Adamson did not provide one-on-one care for residents, Leer said, nor did he act as a chaplain. The nursing home conducted a criminal background check on Adamson similar to that used for all other employees and didn’t find any problems that prevented his hiring, Leer said.
‘(Adamson) was well-liked by staff, residents and families,’ Leer said.
David Clohessy, national SNAP director, said he was alarmed to hear Adamson was working at a nursing home. While it may seem unlikely a former priest with Adamson’s history of abusing boys would take advantage of nursing home residents, those calling Oakwood Villa home were at risk of abuse with Adamson around, Clohessy said.
Transferring abusive priests to nursing homes is a common move by Catholic bishops looking to hide those who have committed sex crimes, said Anne Doyle, co-director of Waltham, Mass.-based BishopAccountability.org, a group that publishes records and other material on priests accused of those crimes.
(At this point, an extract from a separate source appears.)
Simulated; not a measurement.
{"formula": "Li3Tl3PtO8", "space_group": "R-3m", "property": "orbital make-up of the electronic states", "method": {"name": "r²SCAN, with Löwdin's projections of the states", "program": "our DFT code", "known_error": "In our tests on 61 crystals, our DFT code and VASP agreed within 0.05 eV on a centre and 1 point on a share nine times in ten, but another choice of orbitals often changes a share by 10 to 60% of itself, and typically moves a centre by 0.1 eV, or by 0.3 for an early metal's d and 0.7 for a metal's p."}, "notes": ["Our DFT code projects the states on free atoms' orbitals, made orthogonal by Löwdin's method, and our own script averages over energy, so counts and shares are approximate.", "A shell's centre is the mean energy of the middle 80% of its filled states, over all its element's atoms, and its marks are the means around their 10% and 90% points. Its count includes its share of the bonds, so a formally empty shell has one too.", "What a shell has below the lowest energy that is counted, as in the 2s bands of N, O and F, is left out, so its count can be short.", "Energies are from the valence-band top, and states are counted down to −12 eV, or −17 for Tl 6s. A shell may have gaps between its marks, so its centre is a mean and needn't be a level. Weight in a distant band can pull a mark far out, and the centre too.", "The shares of the highest filled and the lowest empty state are means over any states that are degenerate with them. Those within 0.3 eV can differ, since a flatter band nearby can outweigh that state.", "The rest of the states lies in shells that aren't named, such as most elements' outer s, or in no orbital, as between the atoms. Most metals' empty p shells aren't projected on, so their neighbours' counts and shares take in part of that weight.", "These states are calculated without spin–orbit coupling, which would split Pt 5d and Tl 6p.", "The remaining notes are on the crystal's structure and ground state.", "In our tests on compounds of Rh, Ir, Pd, Pt or Au with oxygen or a halogen, the gap in r²SCAN was typically 30 to 50% narrower than HSE06's, which may itself be too wide.", "With spin–orbit coupling a gap in r²SCAN is usually too narrow, so it needn't be nearer the real one than the gap without."], "values": {"filled_shells": {"Tl 6s": {"electrons_per_atom": 0.9, "centre_eV": -5.48, "lower_mark_eV": -6.5, "upper_mark_eV": -2.4}, "Tl 6p": {"electrons_per_atom": 0.7, "centre_eV": -3.59, "lower_mark_eV": -6.3, "upper_mark_eV": -1.4}, "Pt 5d": {"electrons_per_atom": 7.6, "centre_eV": -3.46, "lower_mark_eV": -6.1, "upper_mark_eV": -0.3}, "O 2p": {"electrons_per_atom": 5.0, "centre_eV": -2.72, "lower_mark_eV": -5.8, "upper_mark_eV": -0.8}}, "shares_within_0.3_eV_of_the_valence_band_top_percent": {"O 2p": 61, "Pt 5d": 32, "Tl 6s": 2, "Tl 6p": 1, "the rest": 4}, "shares_within_0.3_eV_of_the_conduction_band_bottom_percent": {"O 2p": 39, "Tl 6s": 18, "Pt 5d": 9, "Tl 6p": 1, "the rest": 33}, "shares_of_the_highest_filled_state_percent": {"O 2p": 71, "Pt 5d": 22, "Tl 6s": 3, "the rest": 4}, "shares_of_the_lowest_empty_state_percent": {"O 2p": 36, "Tl 6s": 16, "Pt 5d": 12, "the rest": 36}}, "structure": {"cell": {"a": 6.588, "c": 14.749}, "sites": [["Li", "9d", 0.5, 0, 0.5], ["Tl", "9e", 0.5, 0, 0], ["Pt", "3a", 0, 0, 0], ["O", "6c", 0, 0, 0.2491], ["O", "18h", 0.146, 0.854, 0.0762]], "relaxed_in": "r²SCAN", "starting_structure": "a guess, made by putting other elements into a known structure and scaling its cell"}, "ground_state": {"method": "r²SCAN", "program": "our DFT code", "energy_above_hull_meV_per_atom": 32, "magnetic_order": "none"}, "run_times": {"this_property": ["Our DFT code, r²SCAN single point with density of states (15 atoms, 5×5×5 k-mesh, 11×11×11 k-mesh for the density of states): 26 s on 16 vCPUs (Intel Xeon)."]}}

‘Adamson’s case illustrates why this is such a huge problem. You don’t know where these people are,’ Doyle said.
St. Paul lawyer Jeffrey Anderson has represented a dozen clients who have filed lawsuits against Adamson. He won a $3.5 million settlement in 1990 for a case against Adamson, the largest award of its kind at that time. The amount was later reduced to $1.04 million.
Anderson, who has garnered national acclaim representing clients abused by priests, said Adamson makes the who’s who list of priest sex offenders nationwide, joining such well-known, dubious figures as Paul Shanley and John J. Geoghan, who made headlines after the much-publicized Boston priest scandal surfaced five years ago. Among the most prominent church figures involved in sex scandals, Adamson’s name appears in hundreds of priest sex abuse news stories ranging from Time magazine to The New York Times.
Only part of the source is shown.